__DOCUMENT TEXT__:
I just want to stay on the road: Alia Bhatt

Alia Bhatt’s current appeal is based not just on her box-office success


Beyond the critically-acclaimed performances and box-office hits, Alia Bhatt has carved a niche for herself, thanks to her strategic positioning in the brand endorsement and social media circuit. Photo: PTI
Beyond the critically-acclaimed performances and box-office hits, Alia Bhatt has carved a niche for herself, thanks to her strategic positioning in the brand endorsement and social media circuit. Photo: PTI

New Delhi: For someone only hours into the release of a new film—and one she’s single-handedly spearheading—Alia Bhatt is surprisingly calm.

“I usually like to get up late (on a release day),” the 23-year old said over the phone from Mumbai. “Getting up early means waiting for answers until later. So I got up around 12 today and so far so good. For me, any film is the same, irrespective of who’s heading it. Even if it’s a Kapoor& Sons where the central focus was not me, my emotions were pretty much the same. Maybe there’s external pressure (this time) and people are talking and all of that. But I think my emotions and excitement remain pretty consistent,” she said when her film Dear Zindagi released on 25 November. The film has been produced by Dharma Productions, Red Chillies Entertainment and Hope Productions.

__TASK DESCRIPTION__: According to the article on Alia Bhatt, on what date was her film Dear Zindagi released?

__INPUT DATA__:

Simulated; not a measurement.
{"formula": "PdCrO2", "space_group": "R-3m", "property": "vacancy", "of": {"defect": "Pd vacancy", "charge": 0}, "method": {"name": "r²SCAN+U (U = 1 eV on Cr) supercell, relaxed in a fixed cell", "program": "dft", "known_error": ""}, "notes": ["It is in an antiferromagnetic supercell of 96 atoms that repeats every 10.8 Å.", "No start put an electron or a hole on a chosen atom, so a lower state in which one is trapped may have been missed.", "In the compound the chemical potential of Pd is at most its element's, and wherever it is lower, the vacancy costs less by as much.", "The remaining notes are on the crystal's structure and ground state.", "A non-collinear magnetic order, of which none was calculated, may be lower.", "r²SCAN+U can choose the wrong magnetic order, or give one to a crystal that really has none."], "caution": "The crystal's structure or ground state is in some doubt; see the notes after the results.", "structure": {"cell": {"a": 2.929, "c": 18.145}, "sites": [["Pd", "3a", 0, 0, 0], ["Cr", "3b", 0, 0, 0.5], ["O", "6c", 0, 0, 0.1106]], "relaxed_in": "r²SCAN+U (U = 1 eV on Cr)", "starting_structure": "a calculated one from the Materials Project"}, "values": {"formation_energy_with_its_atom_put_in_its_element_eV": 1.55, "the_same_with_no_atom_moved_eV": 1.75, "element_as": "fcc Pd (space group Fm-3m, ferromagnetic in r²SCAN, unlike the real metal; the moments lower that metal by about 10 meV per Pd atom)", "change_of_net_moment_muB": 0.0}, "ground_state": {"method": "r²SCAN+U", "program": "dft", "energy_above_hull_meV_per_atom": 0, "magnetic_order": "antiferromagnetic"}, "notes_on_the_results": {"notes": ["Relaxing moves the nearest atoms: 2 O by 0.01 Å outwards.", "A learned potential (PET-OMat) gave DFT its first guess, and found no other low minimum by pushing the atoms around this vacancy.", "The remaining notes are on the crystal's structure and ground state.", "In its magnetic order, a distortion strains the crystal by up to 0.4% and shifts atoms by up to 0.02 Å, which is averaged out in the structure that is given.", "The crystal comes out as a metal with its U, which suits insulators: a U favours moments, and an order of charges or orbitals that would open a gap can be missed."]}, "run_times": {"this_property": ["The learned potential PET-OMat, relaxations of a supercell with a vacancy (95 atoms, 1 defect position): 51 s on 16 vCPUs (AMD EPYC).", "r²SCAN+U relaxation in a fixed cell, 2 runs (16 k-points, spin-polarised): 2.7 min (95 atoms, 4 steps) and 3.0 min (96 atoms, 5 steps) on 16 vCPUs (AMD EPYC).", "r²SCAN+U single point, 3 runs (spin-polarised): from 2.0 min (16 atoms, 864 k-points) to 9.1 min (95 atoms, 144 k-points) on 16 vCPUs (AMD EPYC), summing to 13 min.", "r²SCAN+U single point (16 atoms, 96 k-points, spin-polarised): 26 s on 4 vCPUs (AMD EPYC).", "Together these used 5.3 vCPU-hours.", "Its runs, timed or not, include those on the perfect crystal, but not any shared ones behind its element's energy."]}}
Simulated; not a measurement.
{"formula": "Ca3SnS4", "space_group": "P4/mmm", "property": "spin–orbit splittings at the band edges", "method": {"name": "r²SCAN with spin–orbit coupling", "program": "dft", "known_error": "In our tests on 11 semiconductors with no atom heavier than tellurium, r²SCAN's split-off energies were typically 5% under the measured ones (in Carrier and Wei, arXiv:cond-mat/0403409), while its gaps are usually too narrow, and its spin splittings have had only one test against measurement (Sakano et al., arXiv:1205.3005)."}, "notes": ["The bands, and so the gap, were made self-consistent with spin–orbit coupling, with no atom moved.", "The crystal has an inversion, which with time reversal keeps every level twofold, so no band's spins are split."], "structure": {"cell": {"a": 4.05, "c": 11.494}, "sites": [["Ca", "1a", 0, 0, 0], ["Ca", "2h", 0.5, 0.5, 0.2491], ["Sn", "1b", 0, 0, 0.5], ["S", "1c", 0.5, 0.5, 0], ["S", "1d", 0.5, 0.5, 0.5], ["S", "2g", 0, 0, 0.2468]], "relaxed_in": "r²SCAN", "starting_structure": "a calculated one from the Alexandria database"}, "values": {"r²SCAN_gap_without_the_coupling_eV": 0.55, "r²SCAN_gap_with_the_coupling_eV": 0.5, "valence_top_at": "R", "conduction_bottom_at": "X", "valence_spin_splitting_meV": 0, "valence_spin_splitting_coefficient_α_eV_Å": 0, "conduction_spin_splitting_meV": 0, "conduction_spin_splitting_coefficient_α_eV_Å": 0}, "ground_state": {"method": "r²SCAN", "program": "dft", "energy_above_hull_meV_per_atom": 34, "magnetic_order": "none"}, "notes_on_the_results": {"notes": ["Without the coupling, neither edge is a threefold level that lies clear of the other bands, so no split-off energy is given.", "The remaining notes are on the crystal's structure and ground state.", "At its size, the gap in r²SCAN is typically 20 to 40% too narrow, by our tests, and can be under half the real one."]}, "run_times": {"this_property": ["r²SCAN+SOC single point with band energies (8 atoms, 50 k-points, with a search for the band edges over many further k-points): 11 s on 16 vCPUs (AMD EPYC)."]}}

__EXERCISE OUTPUT__: 25 November